Task goal:
Using the passage on determining molecular geometric parameters, which stands before the listing, answer these:
1. In what kind of co-ordinates is the new iteration procedure carried out?
2. Which molecule is used for the comparison with the earlier work of Hirose?
3. For how many isotopic species are values of Bo computed in the test by Smith and Watson?

Document segment:
A new iteration procedure for determination of rs geometric parameters from arrays of constants for isotopic forms of a molecule has been described. This differs in some respects from similar procedures described previously (in this series, Vol. 4, p. 7). The iteration is carried out in Cartesian co-ordinates, rather than internal ones. Moments of inertia and their differences are included, multiple isotopic substitutions being also covered. Some advantages are claimed for the new method, such as in cases where the number of isotopic forms is minimal, or where there is sign ambiguity in a small co-ordinate. A comparison of the results applied to ethylene oxide is made with the earlier work of Hirose (in this series, Vol. 4, p. 43).

A test of the rm procedure for structure determination (in this series, Vol. 3, p. 77) is reported by Smith and Watson for OCS. Values of Bo for fourteen isotopic species are computed from a recent detailed treatment of the force field 33 and the rm distances shown to differ from the re values by significant amounts. Good agreement between rm and re is obtained by extrapolation to the case of vanishingly small mass changes. It is shown that the errors in atomic co-ordinates are comparable in the rm and rs methods, except where the number of parameters is equal to the number of moments of inertia of a single isotopic form, where the rm and re structures agree well. This paper contains a useful discussion of fundamental aspects of determination of geometric parameters at its present state of refinement.

Source data:
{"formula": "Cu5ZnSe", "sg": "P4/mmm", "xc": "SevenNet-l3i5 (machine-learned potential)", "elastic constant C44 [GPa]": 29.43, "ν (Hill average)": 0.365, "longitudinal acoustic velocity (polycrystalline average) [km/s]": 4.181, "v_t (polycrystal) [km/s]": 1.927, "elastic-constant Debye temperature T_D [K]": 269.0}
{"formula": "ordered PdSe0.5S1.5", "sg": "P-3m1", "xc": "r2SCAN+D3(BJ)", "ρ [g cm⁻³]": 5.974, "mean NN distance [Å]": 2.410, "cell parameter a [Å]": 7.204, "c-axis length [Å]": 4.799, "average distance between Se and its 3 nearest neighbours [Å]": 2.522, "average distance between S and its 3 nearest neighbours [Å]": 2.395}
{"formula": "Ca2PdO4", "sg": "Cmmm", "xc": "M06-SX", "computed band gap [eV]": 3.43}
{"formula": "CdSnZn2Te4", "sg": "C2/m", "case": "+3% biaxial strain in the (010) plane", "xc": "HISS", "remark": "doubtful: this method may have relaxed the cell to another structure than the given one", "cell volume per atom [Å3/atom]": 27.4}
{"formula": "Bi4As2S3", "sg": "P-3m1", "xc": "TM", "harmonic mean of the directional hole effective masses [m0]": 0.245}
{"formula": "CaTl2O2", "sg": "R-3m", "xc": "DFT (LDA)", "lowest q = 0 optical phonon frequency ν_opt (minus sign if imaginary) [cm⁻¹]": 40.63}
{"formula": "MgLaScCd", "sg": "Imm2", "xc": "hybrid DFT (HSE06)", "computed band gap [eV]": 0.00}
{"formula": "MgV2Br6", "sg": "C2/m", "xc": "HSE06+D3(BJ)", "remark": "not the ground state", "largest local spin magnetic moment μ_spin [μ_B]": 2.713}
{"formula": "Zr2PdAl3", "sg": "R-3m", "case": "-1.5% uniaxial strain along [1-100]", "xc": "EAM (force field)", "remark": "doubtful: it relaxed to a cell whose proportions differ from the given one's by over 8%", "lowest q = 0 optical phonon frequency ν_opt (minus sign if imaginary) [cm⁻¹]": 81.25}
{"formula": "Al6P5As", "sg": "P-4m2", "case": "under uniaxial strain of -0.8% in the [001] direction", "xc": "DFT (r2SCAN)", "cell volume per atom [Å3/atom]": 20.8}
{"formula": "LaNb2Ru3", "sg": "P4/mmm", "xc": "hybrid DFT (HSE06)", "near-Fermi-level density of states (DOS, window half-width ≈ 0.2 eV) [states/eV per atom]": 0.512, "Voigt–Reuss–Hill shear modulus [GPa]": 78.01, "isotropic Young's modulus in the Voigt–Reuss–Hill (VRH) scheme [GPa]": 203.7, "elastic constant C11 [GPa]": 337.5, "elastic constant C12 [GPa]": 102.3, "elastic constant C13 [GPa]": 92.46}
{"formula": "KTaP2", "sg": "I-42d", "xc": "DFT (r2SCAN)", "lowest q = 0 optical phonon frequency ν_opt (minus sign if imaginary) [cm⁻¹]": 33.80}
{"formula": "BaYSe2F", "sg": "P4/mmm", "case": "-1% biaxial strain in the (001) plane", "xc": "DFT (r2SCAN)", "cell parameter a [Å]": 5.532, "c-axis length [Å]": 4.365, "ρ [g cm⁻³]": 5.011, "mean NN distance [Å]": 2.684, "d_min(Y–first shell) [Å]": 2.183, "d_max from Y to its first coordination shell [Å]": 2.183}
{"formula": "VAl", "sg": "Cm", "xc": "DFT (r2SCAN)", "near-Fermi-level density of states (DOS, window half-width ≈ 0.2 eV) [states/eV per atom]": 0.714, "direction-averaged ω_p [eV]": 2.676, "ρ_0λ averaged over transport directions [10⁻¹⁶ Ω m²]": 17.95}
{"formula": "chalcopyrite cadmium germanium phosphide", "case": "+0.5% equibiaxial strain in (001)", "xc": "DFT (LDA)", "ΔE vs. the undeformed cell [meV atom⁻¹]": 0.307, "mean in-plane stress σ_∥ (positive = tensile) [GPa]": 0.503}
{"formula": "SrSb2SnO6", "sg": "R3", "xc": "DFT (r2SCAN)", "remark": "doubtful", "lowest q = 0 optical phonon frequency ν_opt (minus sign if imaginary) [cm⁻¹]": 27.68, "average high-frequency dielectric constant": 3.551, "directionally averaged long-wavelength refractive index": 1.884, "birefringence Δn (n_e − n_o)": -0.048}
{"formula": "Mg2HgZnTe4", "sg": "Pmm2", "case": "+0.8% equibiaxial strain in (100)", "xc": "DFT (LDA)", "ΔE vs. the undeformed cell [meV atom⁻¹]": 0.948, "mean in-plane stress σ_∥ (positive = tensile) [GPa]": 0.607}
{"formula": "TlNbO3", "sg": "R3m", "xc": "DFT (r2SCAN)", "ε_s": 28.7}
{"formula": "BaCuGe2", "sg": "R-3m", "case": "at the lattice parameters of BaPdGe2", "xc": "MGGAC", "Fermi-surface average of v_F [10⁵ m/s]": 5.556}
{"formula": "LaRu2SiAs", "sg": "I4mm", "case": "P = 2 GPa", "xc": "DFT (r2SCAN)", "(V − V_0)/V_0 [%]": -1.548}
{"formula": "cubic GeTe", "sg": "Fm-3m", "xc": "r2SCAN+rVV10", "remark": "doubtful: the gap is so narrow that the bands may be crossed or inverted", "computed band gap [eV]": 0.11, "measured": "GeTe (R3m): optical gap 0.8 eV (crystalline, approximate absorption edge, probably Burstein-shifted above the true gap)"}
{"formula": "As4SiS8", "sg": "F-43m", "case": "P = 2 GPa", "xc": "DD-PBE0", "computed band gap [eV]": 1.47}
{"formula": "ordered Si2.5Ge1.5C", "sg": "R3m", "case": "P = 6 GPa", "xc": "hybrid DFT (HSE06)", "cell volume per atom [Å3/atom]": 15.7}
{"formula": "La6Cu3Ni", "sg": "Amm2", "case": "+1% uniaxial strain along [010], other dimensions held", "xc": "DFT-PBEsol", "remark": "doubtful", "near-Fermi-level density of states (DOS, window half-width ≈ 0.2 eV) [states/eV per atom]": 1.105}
---
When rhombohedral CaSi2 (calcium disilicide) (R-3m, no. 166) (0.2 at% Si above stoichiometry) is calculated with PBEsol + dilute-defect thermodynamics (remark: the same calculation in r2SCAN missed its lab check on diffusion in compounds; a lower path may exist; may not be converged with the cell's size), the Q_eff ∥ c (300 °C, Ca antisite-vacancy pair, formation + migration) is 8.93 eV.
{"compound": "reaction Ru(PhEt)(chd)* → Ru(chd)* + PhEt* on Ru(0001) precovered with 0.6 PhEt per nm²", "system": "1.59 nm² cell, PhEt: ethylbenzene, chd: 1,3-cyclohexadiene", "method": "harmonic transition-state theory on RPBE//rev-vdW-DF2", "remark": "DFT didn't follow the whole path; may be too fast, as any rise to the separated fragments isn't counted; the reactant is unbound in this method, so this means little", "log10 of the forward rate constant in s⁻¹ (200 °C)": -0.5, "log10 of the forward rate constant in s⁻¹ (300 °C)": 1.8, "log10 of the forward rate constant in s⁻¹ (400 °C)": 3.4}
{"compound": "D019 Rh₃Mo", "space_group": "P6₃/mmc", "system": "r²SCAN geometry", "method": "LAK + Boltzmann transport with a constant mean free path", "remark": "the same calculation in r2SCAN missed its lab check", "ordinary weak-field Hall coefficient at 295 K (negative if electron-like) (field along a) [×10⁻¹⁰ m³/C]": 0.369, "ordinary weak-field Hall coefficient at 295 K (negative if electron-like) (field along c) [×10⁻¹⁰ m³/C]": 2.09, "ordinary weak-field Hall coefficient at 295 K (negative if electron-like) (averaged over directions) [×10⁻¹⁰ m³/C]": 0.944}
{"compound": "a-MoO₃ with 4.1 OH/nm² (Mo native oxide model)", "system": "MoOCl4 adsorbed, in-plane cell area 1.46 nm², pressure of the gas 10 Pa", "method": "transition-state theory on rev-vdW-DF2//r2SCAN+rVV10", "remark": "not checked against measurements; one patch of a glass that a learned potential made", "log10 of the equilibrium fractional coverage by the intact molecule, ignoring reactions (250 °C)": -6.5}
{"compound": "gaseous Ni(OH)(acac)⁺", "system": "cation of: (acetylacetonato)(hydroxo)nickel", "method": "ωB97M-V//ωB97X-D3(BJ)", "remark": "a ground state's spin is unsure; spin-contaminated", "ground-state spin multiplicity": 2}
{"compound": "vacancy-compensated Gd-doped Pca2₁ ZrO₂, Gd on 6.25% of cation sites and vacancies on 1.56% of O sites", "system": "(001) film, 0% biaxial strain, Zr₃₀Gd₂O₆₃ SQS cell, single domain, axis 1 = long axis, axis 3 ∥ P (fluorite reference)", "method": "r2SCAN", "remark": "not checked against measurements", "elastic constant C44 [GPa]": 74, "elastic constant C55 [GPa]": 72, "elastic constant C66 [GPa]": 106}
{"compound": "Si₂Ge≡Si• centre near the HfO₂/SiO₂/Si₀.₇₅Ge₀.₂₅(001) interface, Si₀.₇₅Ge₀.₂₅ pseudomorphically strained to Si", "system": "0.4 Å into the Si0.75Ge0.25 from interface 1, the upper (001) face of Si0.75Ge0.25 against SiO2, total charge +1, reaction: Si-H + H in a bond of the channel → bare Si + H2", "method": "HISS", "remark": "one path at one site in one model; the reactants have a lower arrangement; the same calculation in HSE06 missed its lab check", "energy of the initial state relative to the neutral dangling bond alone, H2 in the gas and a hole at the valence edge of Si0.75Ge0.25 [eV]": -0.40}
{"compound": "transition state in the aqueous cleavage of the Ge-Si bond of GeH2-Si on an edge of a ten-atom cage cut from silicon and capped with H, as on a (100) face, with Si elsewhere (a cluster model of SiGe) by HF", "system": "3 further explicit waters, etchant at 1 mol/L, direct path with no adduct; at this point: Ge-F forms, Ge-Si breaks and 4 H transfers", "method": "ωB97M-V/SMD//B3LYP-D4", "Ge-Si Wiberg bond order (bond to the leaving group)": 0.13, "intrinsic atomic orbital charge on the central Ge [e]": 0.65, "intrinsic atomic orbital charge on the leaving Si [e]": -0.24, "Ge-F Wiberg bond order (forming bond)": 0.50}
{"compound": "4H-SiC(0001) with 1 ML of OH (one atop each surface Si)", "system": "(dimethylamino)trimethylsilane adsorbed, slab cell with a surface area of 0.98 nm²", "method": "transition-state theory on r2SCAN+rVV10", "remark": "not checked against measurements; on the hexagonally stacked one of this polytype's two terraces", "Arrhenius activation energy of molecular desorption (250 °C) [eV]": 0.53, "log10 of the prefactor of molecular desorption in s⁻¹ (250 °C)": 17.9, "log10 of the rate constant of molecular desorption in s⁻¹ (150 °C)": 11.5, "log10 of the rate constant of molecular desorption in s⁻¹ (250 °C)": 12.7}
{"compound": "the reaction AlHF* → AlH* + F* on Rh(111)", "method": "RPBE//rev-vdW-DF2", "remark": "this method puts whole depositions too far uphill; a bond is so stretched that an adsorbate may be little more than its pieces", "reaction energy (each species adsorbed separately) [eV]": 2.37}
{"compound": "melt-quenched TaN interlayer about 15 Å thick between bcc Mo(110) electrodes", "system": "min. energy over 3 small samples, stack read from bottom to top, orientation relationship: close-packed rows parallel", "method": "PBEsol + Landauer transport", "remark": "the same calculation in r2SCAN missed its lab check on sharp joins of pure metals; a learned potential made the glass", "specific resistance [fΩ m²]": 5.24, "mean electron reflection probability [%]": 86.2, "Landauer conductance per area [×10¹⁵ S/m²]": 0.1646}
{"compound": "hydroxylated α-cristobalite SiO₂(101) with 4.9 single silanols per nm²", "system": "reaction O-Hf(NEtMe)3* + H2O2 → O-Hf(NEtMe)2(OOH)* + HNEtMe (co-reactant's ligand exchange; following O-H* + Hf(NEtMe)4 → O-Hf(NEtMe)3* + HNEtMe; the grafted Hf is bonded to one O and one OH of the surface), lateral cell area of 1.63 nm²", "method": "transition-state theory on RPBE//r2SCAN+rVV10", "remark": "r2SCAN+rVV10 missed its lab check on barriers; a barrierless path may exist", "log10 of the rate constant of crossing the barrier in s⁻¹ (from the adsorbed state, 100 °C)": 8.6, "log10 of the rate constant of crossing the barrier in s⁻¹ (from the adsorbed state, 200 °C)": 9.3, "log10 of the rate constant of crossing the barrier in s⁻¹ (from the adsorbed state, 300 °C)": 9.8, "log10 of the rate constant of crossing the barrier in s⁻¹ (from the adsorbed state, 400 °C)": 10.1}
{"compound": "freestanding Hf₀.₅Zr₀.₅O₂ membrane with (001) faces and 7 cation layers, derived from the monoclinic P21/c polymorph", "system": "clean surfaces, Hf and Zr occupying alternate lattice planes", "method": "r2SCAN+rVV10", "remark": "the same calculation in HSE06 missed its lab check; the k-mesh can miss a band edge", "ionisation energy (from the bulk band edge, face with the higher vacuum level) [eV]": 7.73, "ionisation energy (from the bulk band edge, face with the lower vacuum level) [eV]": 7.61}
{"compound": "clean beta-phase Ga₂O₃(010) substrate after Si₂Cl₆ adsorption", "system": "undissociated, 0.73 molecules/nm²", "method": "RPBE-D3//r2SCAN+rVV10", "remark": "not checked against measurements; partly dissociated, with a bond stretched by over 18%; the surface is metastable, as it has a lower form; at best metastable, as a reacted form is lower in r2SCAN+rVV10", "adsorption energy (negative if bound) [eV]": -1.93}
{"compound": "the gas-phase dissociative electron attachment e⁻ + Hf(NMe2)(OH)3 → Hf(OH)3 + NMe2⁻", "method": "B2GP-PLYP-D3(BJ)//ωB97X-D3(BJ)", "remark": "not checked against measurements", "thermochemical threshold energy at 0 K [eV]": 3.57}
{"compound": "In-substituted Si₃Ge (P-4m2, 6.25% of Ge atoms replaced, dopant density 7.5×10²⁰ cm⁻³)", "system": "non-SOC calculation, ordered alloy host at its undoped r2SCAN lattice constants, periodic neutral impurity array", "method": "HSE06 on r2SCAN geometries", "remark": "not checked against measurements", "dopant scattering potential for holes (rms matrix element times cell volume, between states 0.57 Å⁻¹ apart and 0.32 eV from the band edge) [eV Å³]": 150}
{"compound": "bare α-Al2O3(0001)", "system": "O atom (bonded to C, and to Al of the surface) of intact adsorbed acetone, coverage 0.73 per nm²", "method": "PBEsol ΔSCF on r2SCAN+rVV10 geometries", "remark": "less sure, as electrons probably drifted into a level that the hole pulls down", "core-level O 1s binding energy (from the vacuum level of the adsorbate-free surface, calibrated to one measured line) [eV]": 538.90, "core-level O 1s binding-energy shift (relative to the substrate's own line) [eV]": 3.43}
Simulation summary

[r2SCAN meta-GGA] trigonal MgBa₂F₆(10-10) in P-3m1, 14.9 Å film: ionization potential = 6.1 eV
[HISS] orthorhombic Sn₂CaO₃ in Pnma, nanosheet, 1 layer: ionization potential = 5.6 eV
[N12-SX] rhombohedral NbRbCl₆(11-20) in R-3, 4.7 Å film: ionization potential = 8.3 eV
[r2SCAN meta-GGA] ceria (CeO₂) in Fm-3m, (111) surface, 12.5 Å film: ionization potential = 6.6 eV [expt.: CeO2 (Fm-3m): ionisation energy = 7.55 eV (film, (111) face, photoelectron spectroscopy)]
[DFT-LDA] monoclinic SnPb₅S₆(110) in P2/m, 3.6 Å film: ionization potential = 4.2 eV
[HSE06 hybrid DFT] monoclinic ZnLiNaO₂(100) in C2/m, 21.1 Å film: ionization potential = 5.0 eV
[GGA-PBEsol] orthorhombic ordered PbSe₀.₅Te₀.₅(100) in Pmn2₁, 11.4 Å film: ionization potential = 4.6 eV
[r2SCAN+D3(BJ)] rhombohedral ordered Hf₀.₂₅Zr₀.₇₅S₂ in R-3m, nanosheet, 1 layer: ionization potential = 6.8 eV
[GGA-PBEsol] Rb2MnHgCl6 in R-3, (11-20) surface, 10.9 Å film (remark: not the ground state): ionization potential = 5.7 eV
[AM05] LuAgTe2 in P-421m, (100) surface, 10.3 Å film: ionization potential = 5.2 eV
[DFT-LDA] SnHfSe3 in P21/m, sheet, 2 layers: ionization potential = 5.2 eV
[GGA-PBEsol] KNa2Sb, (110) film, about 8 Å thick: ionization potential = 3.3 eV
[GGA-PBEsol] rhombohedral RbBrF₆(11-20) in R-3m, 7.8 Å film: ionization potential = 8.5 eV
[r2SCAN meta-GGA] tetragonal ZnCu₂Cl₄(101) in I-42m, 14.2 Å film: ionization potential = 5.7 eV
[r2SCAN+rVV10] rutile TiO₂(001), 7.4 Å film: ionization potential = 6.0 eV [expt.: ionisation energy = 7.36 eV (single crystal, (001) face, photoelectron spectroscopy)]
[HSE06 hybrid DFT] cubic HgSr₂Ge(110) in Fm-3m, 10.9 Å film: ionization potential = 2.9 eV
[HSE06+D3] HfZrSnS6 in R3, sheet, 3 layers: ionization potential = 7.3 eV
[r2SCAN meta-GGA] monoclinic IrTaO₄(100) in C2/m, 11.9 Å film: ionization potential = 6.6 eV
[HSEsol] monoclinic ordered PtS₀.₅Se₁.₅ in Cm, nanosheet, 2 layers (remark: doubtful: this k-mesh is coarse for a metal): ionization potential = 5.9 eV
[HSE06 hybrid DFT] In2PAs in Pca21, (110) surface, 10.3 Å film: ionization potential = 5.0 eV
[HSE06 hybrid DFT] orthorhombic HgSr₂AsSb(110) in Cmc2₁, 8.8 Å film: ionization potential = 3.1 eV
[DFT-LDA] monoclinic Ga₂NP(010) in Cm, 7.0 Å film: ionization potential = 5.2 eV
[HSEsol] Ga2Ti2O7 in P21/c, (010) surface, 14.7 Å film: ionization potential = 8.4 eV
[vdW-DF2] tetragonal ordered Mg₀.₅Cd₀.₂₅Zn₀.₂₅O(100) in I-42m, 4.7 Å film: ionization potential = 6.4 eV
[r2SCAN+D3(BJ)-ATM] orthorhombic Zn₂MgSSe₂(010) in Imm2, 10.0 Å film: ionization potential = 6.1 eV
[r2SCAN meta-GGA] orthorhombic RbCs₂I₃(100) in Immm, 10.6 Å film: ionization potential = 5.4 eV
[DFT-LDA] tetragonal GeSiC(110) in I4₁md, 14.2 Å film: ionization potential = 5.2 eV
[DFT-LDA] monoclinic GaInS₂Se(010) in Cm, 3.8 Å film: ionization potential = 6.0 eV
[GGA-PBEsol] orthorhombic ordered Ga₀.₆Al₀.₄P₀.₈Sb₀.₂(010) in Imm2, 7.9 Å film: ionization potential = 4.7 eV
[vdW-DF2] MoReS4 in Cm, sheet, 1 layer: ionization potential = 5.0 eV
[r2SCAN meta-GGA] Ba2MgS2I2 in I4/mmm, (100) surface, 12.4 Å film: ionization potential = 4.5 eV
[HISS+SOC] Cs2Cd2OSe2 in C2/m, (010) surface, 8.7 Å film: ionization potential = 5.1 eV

Output:
1. Cartesian co-ordinates
2. Ethylene oxide
3. Fourteen